Glendale School District monitors student social media sites for crime

GLENDALE, Calif.

The district has a hired a company to monitor those social media sites for evidence of cyber-bullying, vandalism, and even drug-use by students attending Glendale schools.

"All this useless cyber bullying is going on on social media, and unfortunately, it's caused a lot of suicides and stuff," said Glendale High School sophomore Jared Singzon.

Last year, sophomore Drew Ferraro jumped to his death in front of other students at Crescenta Valley High School. His parents maintained that his death was caused in part by bullying.

Superintendent Richard Sheehan says that incident, along with school shootings and threats in other parts of the country all motivated the district to hire an outside company to monitor students' social media activity.

"Last year, we ran a trial at three of the schools and found it to be very useful, and we were able to intervene," said Sheehan.

The district hired the company Geo Listening to identify students' online postings of bullying, despair, hate, crime and substance abuse. The company says it's not invading anyone's privacy.
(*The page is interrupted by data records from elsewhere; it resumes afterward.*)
α-Al₂O₃ (No. 167), Fe_{Al} defect, charge -2, spin 3/2, about C3 symmetry, nucleus: Al with 6 O at 1.77 to 2.03 Å, 3.1 Å from the atom with the most spin, mean of 3 alike; HSE06 (remark: the isotropic part lacks core polarization); isotropic component of the aluminum-27 hyperfine interaction: 0.67 MHz; axial hyperfine coupling constant b of ²⁷Al with A∥ = a + 2b: 0.68 MHz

Simulation summary

r²SCAN+rVV10//rev-vdW-DF2 gives NO adsorbed on Al-terminated Al3Ti(110) (remark: the same calculation in rev-vdW-DF2 missed its lab check on binding energies) a harmonic free energy of adsorption at 10 Pa (200 °C) of -1.75 eV, a harmonic free energy of adsorption at 10 Pa (300 °C) of -1.49 eV and a harmonic free energy of adsorption at 10 Pa (400 °C) of -1.23 eV.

When magnesium molybdenum nitride (MgMoN$_{2}$) [P6$_{3}$/mmc] is calculated with r2SCAN, the maximum polar-mode LO frequency ω$_{LO}$ is 798 cm⁻¹.
When terbium platinum aluminum silicide (Tb$_{2}$PtAl$_{6}$Si$_{4}$) [R$\bar{3}$m] is calculated with r2SCAN, the relative increase in electrical resistivity with temperature at 300 K is 0.39 % per K, the specific electrical resistance at 77 K is 1.9 micro-ohm cm, the lowest 8 nm nanowire resistivity among the three axes at 300 K is 26 micro-ohm cm, the 300 K current-weighted mean free path of conduction electrons is 16 nm, the Drude momentum relaxation time at 300 K is 19 fs and the electronic part of the thermal conductivity at 300 K derived from the electrical resistivity via the W–F law is 46 W/(m·K).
rev-vdW-DF2 gives the dissociation of adsorbed CH3CH into adsorbed CH2CH and H on Ru(0001) (remark: this method missed its lab check) a reaction barrier measured from the adsorbed reactant of 0.31 eV. r2SCAN+rVV10//rev-vdW-DF2 gives the acac-release step SiH3OC(CH3)(CHC(CH3)(O))* ⟶ acac* + SiH3* at the Mo(321) surface (acac: acetylacetonate) (remark: the same calculation in rev-vdW-DF2 missed its lab check; a lower, chelated state may have been missed; it probably has a faster way to split) a reaction barrier measured from the adsorbed reactant of 0.24 eV.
CuGa3P2Se2 in P-4m2, tetragonal by DFT-HSE06 → volume 21.2 Å³/atom
Sc2Se2S in C2/m by DFT-r2SCAN → shear modulus 38 GPa, Young's modulus 94 GPa
La2Pt3Ge in R-3m, (0001) surface by DFT-r2SCAN → work function 2.31 eV
SSc2Si in I41/amd, tetragonal, temperature: 300, grain: 20 by Boltzmann equation in r²SCAN+rVV10 (remark: without scattering by electrons; metallic, and in good metals electrons carry most of the heat; the lattice part leaves out scattering by electrons, so may be too high) → mean lattice thermal conductivity at 300 K by the Boltzmann equation in r2SCAN 29.97 W/(m K), lattice thermal conductivity in its worst direction at 300 K by the Boltzmann equation in r2SCAN 22.91 W/(m K), ratio of the best direction's lattice thermal conductivity to the worst's at 300 K by the Boltzmann equation in r2SCAN 1.46, mean lattice thermal conductivity in r2SCAN with dispersion forces at 300 K in grains of 20 nm 9.65 W/(m K)
(210)-oriented AgAl2Sc surface in P4/mmm, tetragonal by DFT-r2SCAN → work function 3.85 eV
CNb2Si in P63/mmc, hexagonal, spin-orbit: if heavy by phonons alone in r²SCAN, at 300 K → phonon-limited resistivity at 300 K in r2SCAN, with any correction for spin-orbit coupling 18.67 μΩ cm, mean free path of electrons at 300 K in r2SCAN, with any correction for spin-orbit coupling 9.1 nm
KAgSn3 in I4mm, (116) surface by DFT-r2SCAN → surface energy 0.47 J/m2
Ag2F8Sn in C2/m, monoclinic by r²SCAN+rVV10 → net moment 0.00 μB/atom
CoPd3Bi8 in P2/m by r²SCAN+rVV10 → energy of formation -0.11 eV/atom
Al4O11Y4 in P1, triclinic by DD-r²SCANH with spin-orbit coupling → calculated band gap 3.48 eV
indium metaphosphate in P-1, triclinic by DFT-HSE06 → calculated least direct gap 6.80 eV, density 2.88 g/cm³, energy above competing phases -84 meV/atom; vs expt.: InP3O9 (monoclinic, Cc): density = 3.41 g/cm³ (experimental density)
(100)-oriented Bi2OSe2 surface in C2/m, monoclinic by r²SCAN+rVV10 → surface energy 0.25 J/m2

"All of the individual posts we monitor on social media networks are already made public by the students themselves. Therefore, no privacy is violated," the company said.

Some students disagree.

"I don't really think it's necessary for schools to monitor it," said sophomore Sausha Perry.

But other teens think the service, which provides daily reports to the district, is a good idea.

"If a student is having a problem and they have no other outlet other than to go to social media, then if the school is monitoring, they can pick it up and they can do something about it," said Glendale High School senior Eden Marzucco.

Geo Listening said it has intervened on numerous occasions. The company said it is bridging the technology gap between teens and adults.